His training also helped with bargaining. “You just don’t get bullied into negotiations or any kind of agreement.”

 


 

 


 

So when a firm like Luxury Escapes decides to come out of the digital space and open a retail frontage you can be sure Schwab has done his homework.

Last October, he and Same took the surprising step of opening a physical storefront for Luxury Escapes in Melbourne’s Little Collins Street. There were some very specific reasons for doing so. “We’ve always found that touching customers directly is super effective,” he says. “Graham Turner, who founded Flight Centre, calls his stores ‘big billboards’. But one of the big issues we’ve always faced in the luxury escapes business is getting customers to trust us and see that it’s not too good to be true. A lot of people see our advertising and say, ‘That can’t be right. How are you so much cheaper than Expedia?’ That was a big driver of it. It’s still early days and our aim was to take the store around the country rather than necessarily leave it in the Melbourne city permanently.”

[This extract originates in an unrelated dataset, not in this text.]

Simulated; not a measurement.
{"formula": "NaBaPO4", "space_group": "P3m1", "property": "effective masses", "method": {"name": "r²SCAN without spin–orbit coupling or phonons, as the bare bands' conductivity masses, averaged over each edge's carriers at 300 K", "program": "The DFT code and BoltzTraP2 26.3.1", "known_error": "We have no test on bands as narrow as its holes', whose masses depend strongly on the functional, and whose real carriers often hop as small polarons, while in our tests the electrons' masses of 12 semiconductors were 8% off HSE06's."}, "notes": ["A carrier's mass is the harmonic mean over directions.", "The distance to the next band is the least at one k-point, among the states within 0.1 eV of the edge.", "Values are capped at 50 mₑ. A heavier mass is only rough, and the interpolation's noise can make it far too light.", "The remaining notes are on the crystal's structure and ground state.", "The gap in r²SCAN is typically 20 to 30% too narrow, by our tests."], "caution": "The crystal's structure or ground state is in some doubt; see the notes after the results.", "structure": {"cell": {"a": 5.598, "c": 7.278}, "sites": [["Na", "1a", 0, 0, 0], ["Na", "1b", "1/3", "2/3", 0.1913], ["Ba", "1a", 0, 0, 0.4826], ["Ba", "1c", "2/3", "1/3", 0.8419], ["P", "1b", "1/3", "2/3", 0.7089], ["P", "1c", "2/3", "1/3", 0.2739], ["O", "1b", "1/3", "2/3", 0.4994], ["O", "1c", "2/3", "1/3", 0.4844], ["O", "3d", 0.1838, 0.8162, 0.7853], ["O", "3d", 0.8153, 0.1847, 0.1958]], "relaxed_in": "r²SCAN", "starting_structure": "a calculated one from the Materials Project"}, "values": {"electron_mass_mₑ": 0.51, "electron_masses_by_direction_mₑ": {"in the ab plane": 0.52, "along c": 0.5}, "electron_density_of_states_mass_mₑ": 0.51, "effective_density_of_conduction_states_at_300_K_per_cm3": 9e+18, "conduction_bottom_at": "Γ", "distance_to_the_next_conduction_band_eV": 1.11, "hole_mass_mₑ": 3.0, "hole_masses_by_direction_mₑ": {"in the ab plane": 2.0, "along c": "over 50"}, "hole_density_of_states_mass_mₑ": 4.8, "effective_density_of_valence_states_at_300_K_per_cm3": 2.7e+20, "valence_top_at": "Γ", "distance_to_the_next_valence_band_eV": 0.23}, "ground_state": {"method": "r²SCAN", "program": "dft", "energy_above_hull_meV_per_atom": 0, "magnetic_order": "none"}, "notes_on_the_results": {"notes": ["Holes, whose edge lies at Γ: 2.05 mₑ in the ab plane and 150 along c, with a harmonic mean of 3.05. Their density-of-states mass, with all bands and valleys, is 4.82 mₑ. At the edge's own wavevector, the next band lies 0.34 eV lower. Among the states within 0.1 eV of the edge, that vertical distance falls to about 0.23 eV.", "The remaining notes are on the crystal's structure and ground state.", "Learned potentials relaxed some other structures of this formula and put them higher, and DFT didn't calculate them, so one may still be lower."]}, "run_times": {"this_property": ["r²SCAN single point with band energies (14 atoms, 4×4×4 k-mesh, bands at 38 k-points): 28 s on 4 vCPUs (Intel Xeon).", "r²SCAN single point with band energies, 4 runs (14 atoms, 4×4×4 k-mesh): from 6 s (bands at 110 k-points) to 26 s (bands at 320 k-points) on 16 vCPUs, summing to 47 s.", "BoltzTraP2, band interpolation and Boltzmann transport (14 atoms, 6 bands, 216 irreducible k-points): 6 s on 4 vCPUs (AMD EPYC).", "Together these used 15 vCPU-minutes."]}}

The store isn’t the only physical manifestation of the brand. It’s also supported by roadshows. Schwab discusses a recent event in Brisbane where a dozen or so staff members explained Luxury Escapes’ modus operandi to more than 1000 travel devotees, some of who drove for four hours to see the show.

The key though is adaptability. “The nature of how we operate is we’re always trying things. If something doesn’t work, that’s fine, but we want to be able to measure it.” He describes the bricks and mortar store as “a $100,000 experiment”.

“We’ll cover that in margin, and then obviously how we go in activations is what will determine what we do going forward.”

Schwab’s focus for Luxury Escapes is to continue to solve two problems – for its three million customers, and thousands of hotel partners across the globe. “For our customers, we make buying travel easy – instead of choosing between 50,000 hotels, with very little content – we spend a huge amount of time curating the very best travel packages, so our members can choose from 30 of the world’s best holidays at any given time, with prices usually half of what virtually every other travel agent sells for.”

For hotels, Schwab explains, “We are able to generate significant incremental profitability for our hotel partners – in essence, we’re now a key marketing channel and have worked with virtually every big brand globally, from Park Hyatt, to One&Only, Kempinski, Four Seasons, Ritz Carlton and Hilton.”

Of course, it has to be remembered that, while travel is increasingly organised online, the category still has a clear presence in high streets, via companies like the aforementioned Flight Centre. “It’s a huge business,” stresses Schwab. “They’re probably not growing like they did in the 80s, because they’re a much more mature business now, but they still have, I think, a $20 billion turnover. They’re a giant in Australia.”

Luxury Escapes is much smaller (although growing at a fast clip, and in December, acquired the travel assets of the Catch Group), but its strong point is extremely high net promoter scores, says Schwab. “Our customers like us more than anyone else’s customers like them. So our net promoter score is 73, which means about 90 percent of our customers recommend Luxury Escapes to their friends, whereas the average in the travel industry is a 20 or 30.”

And when those customers can now visit a store modelled on a high-end airport lounge that promises free Wi-Fi, an on-site masseur, a barista, snacks, virtual reality goggles and a free BMW transfer service for members, the chances are those recommendations are only going to rise.